Apart from the occasional excitement about a new movie adaptation of Beowulf - each one less accurate and more cringeworthy than the last! - it's rare to find references to Anglo-Saxon literature anywhere in the mainstream media. As far as the world at large is concerned, Beowulf is the sum total of the poetry produced in these islands between the Roman occupation and the birth of Chaucer. This is sad but understandable - Anglo-Saxon poetry isn't easy - and probably something to be grateful for, when you consider how the media makes a mess of any academic subject it touches (this is why I turn off the Today programme at 8.55, before the 'turning complex subjects into nonsense' segment).
There is one exception to this news blackout of the medieval period, but you only tend to encounter it if you frequent certain Christian circles (both in the CofE and the Catholic Church). That is 'medieval spirituality'.
Now, this kind of 'medieval spirituality' includes the following:
- Julian of Norwich (that is, 'Mother Julian')

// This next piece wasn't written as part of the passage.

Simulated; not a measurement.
{"formula": "Rb3LaBr6", "space_group": "P2_1/c", "property": "spin–orbit splittings at the band edges", "method": {"name": "r²SCAN with spin–orbit coupling", "program": "dft", "known_error": "In our tests on 11 semiconductors with no atom heavier than tellurium, r²SCAN's split-off energies were typically 5% under the measured ones (in Carrier and Wei, arXiv:cond-mat/0403409), while its gaps are usually too narrow, and its spin splittings have had only one test against measurement (Sakano et al., arXiv:1205.3005)."}, "notes": ["The bands, and so the gap, were made self-consistent with spin–orbit coupling, with no atom moved.", "The crystal has an inversion, which with time reversal keeps every level twofold, so no band's spins are split.", "Coordinates of k are in the reciprocal axes of the conventional cell.", "The remaining notes are on the crystal's structure and ground state.", "The gap of a halide in r²SCAN+rVV10 is typically 25 to 35% too narrow, by our tests."], "structure": {"cell": {"a": 7.918, "b": 8.779, "c": 13.469, "beta": 122.23}, "sites": [["Rb", "2a", 0, 0, 0], ["Rb", "4e", 0.2041, 0.0892, 0.7427], ["La", "2d", 0.5, 0, 0.5], ["Br", "4e", 0.1411, 0.1704, 0.4452], ["Br", "4e", 0.2636, 0.7163, 0.4212], ["Br", "4e", 0.4086, 0.0632, 0.2626]], "relaxed_in": "r²SCAN+rVV10", "starting_structure": "a calculated one from the Alexandria database"}, "values": {"r²SCAN_gap_without_the_coupling_eV": 4.62, "r²SCAN_gap_with_the_coupling_eV": 4.47, "valence_top_at": "zone-boundary point k = (0, 0.5, 0.5)", "conduction_bottom_at": "zone-boundary point k = (0.5, 0, 0)", "valence_spin_splitting_meV": 0, "valence_spin_splitting_coefficient_α_eV_Å": 0, "conduction_spin_splitting_meV": 0, "conduction_spin_splitting_coefficient_α_eV_Å": 0}, "ground_state": {"method": "r²SCAN+rVV10", "program": "dft", "energy_above_hull_meV_per_atom": 47, "magnetic_order": "none"}, "notes_on_the_results": {"notes": ["Without the coupling, neither edge is a threefold level that lies clear of the other bands, so no split-off energy is given.", "The remaining notes are on the crystal's structure and ground state.", "Another structure of this formula, one from the Materials Project in space group P2_1/c too but with its atoms arranged differently, lies 11 meV per atom below the crystal."]}, "run_times": {"this_property": ["r²SCAN single point (20 atoms, 12 k-points): 17 s on 4 vCPUs (Intel Xeon).", "r²SCAN single point (20 atoms, 60 k-points): 10 s on 16 vCPUs (Intel Xeon).", "r²SCAN single point with band energies, 2 runs (20 atoms, 12 k-points, bands at 57 k-points): 28 to 44 s each on 16 vCPUs (Intel Xeon).", "r²SCAN+SOC single point with band energies (20 atoms, 12 k-points, with a search for the band edges over many further k-points): 55 s on 16 vCPUs (Intel Xeon).", "Together these used 38 vCPU-minutes."]}}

- the Cloud of Unknowing, or bits of it, anyway
- 'Celtic' artwork (it's 'Celtic' even if it's based on Anglo-Saxon designs, because the Celts are more spiritual)
It does not include the following:
- medieval Biblical translation, Biblical poetry, or scriptural art of any kind
- monastic or religious life
- medieval devotion to the Eucharist and the sacrament of confession
- the role of the Church in the political, cultural and social life of the nation
- devotion to the Virgin Mary
It does not take more than five minutes' acquaintance with English medieval literature to realise that the second list is far more representative of the spirituality of the Middle Ages than the first. If anything from the second list is mentioned, that's 'medieval' in the bad sense - when 'medieval' is synonymous with 'fascist'.
There's nothing wrong with this popular conception of 'medieval spirituality', except that it's inaccurate; academics can't insist on inserting facts into other people's spiritual lives. If people like this kind of thing, that's fine. But it does lead to a limited and decidedly soft-left-friendly view of medieval religion.
This brings me to this morning's Sunday Worship programme on Radio 4. I am fond of this programme: it is sometimes sublime (last week's edition, which interviewed serving soldiers about their faith, was excellent) and always well-meaning. This morning fell into the 'well-meaning' category. It was a celebration of environmental theology, from a gathering of 'the Alliance of Religions and Conservation', so it included pieces of music and readings from numerous religious traditions.
One of these was from the Anglo-Saxon poem 'The Dream of the Rood'. Now, whoever arranged the programme was obviously keen to present the various readings in some kind of appropriate cultural context. An Indian story was chanted, in the original language, to the background of drums; an Arabic story was read in Persian and English at the same time; Psalm 148 was sung in Hebrew.
'The Dream of the Rood' was sung, in a free modern English translation, in the manner of an African spiritual.
See the difference? I want to emphasise that I don't have a problem with this as an idea. It was sung well, and it's nice to hear anyone making use of 'The Dream of the Rood' in a creative way! But the treatment of this poem, as against the other texts used, was striking. The Indian, Arabic and Jewish texts were recognised as coming from distinctive cultural traditions which were preserved in the way they were performed. Anglo-Saxon England? Nowhere to be heard. The other texts were read in their original languages; not a word of the Old English poem was presented. I find it hard to believe that Old English is any more or less accessible to hear than Hebrew or Persian for the average listener.
Would it have killed them to find a vaguely medieval-sounding harp, or something?
I'm sure this bizarre act of cultural appropriation was not intentional. It's an example of our society's ignorance about medieval culture. The same ignorance is at the root of the 'medieval spirituality' industry, which cherry-picks acceptably vague bits and pieces of medieval religion (not the gory bits, just the bits where 'all will be well', and somehow there are hazelnuts involved), packages them up, and sells them on prayer-cards in the backs of churches. It's also a form of cultural cringe, which sees Anglo-Saxon and later medieval England as dark and primitive and not exotic enough. Even when you're using an Anglo-Saxon poem for your diverse and multicultural radio programme, it's not worth trying to convey a sense of Anglo-Saxon context for the words (which is very specific and important for the DOTR, as it happens). Medieval is not one of the cultures in 'multicultural'.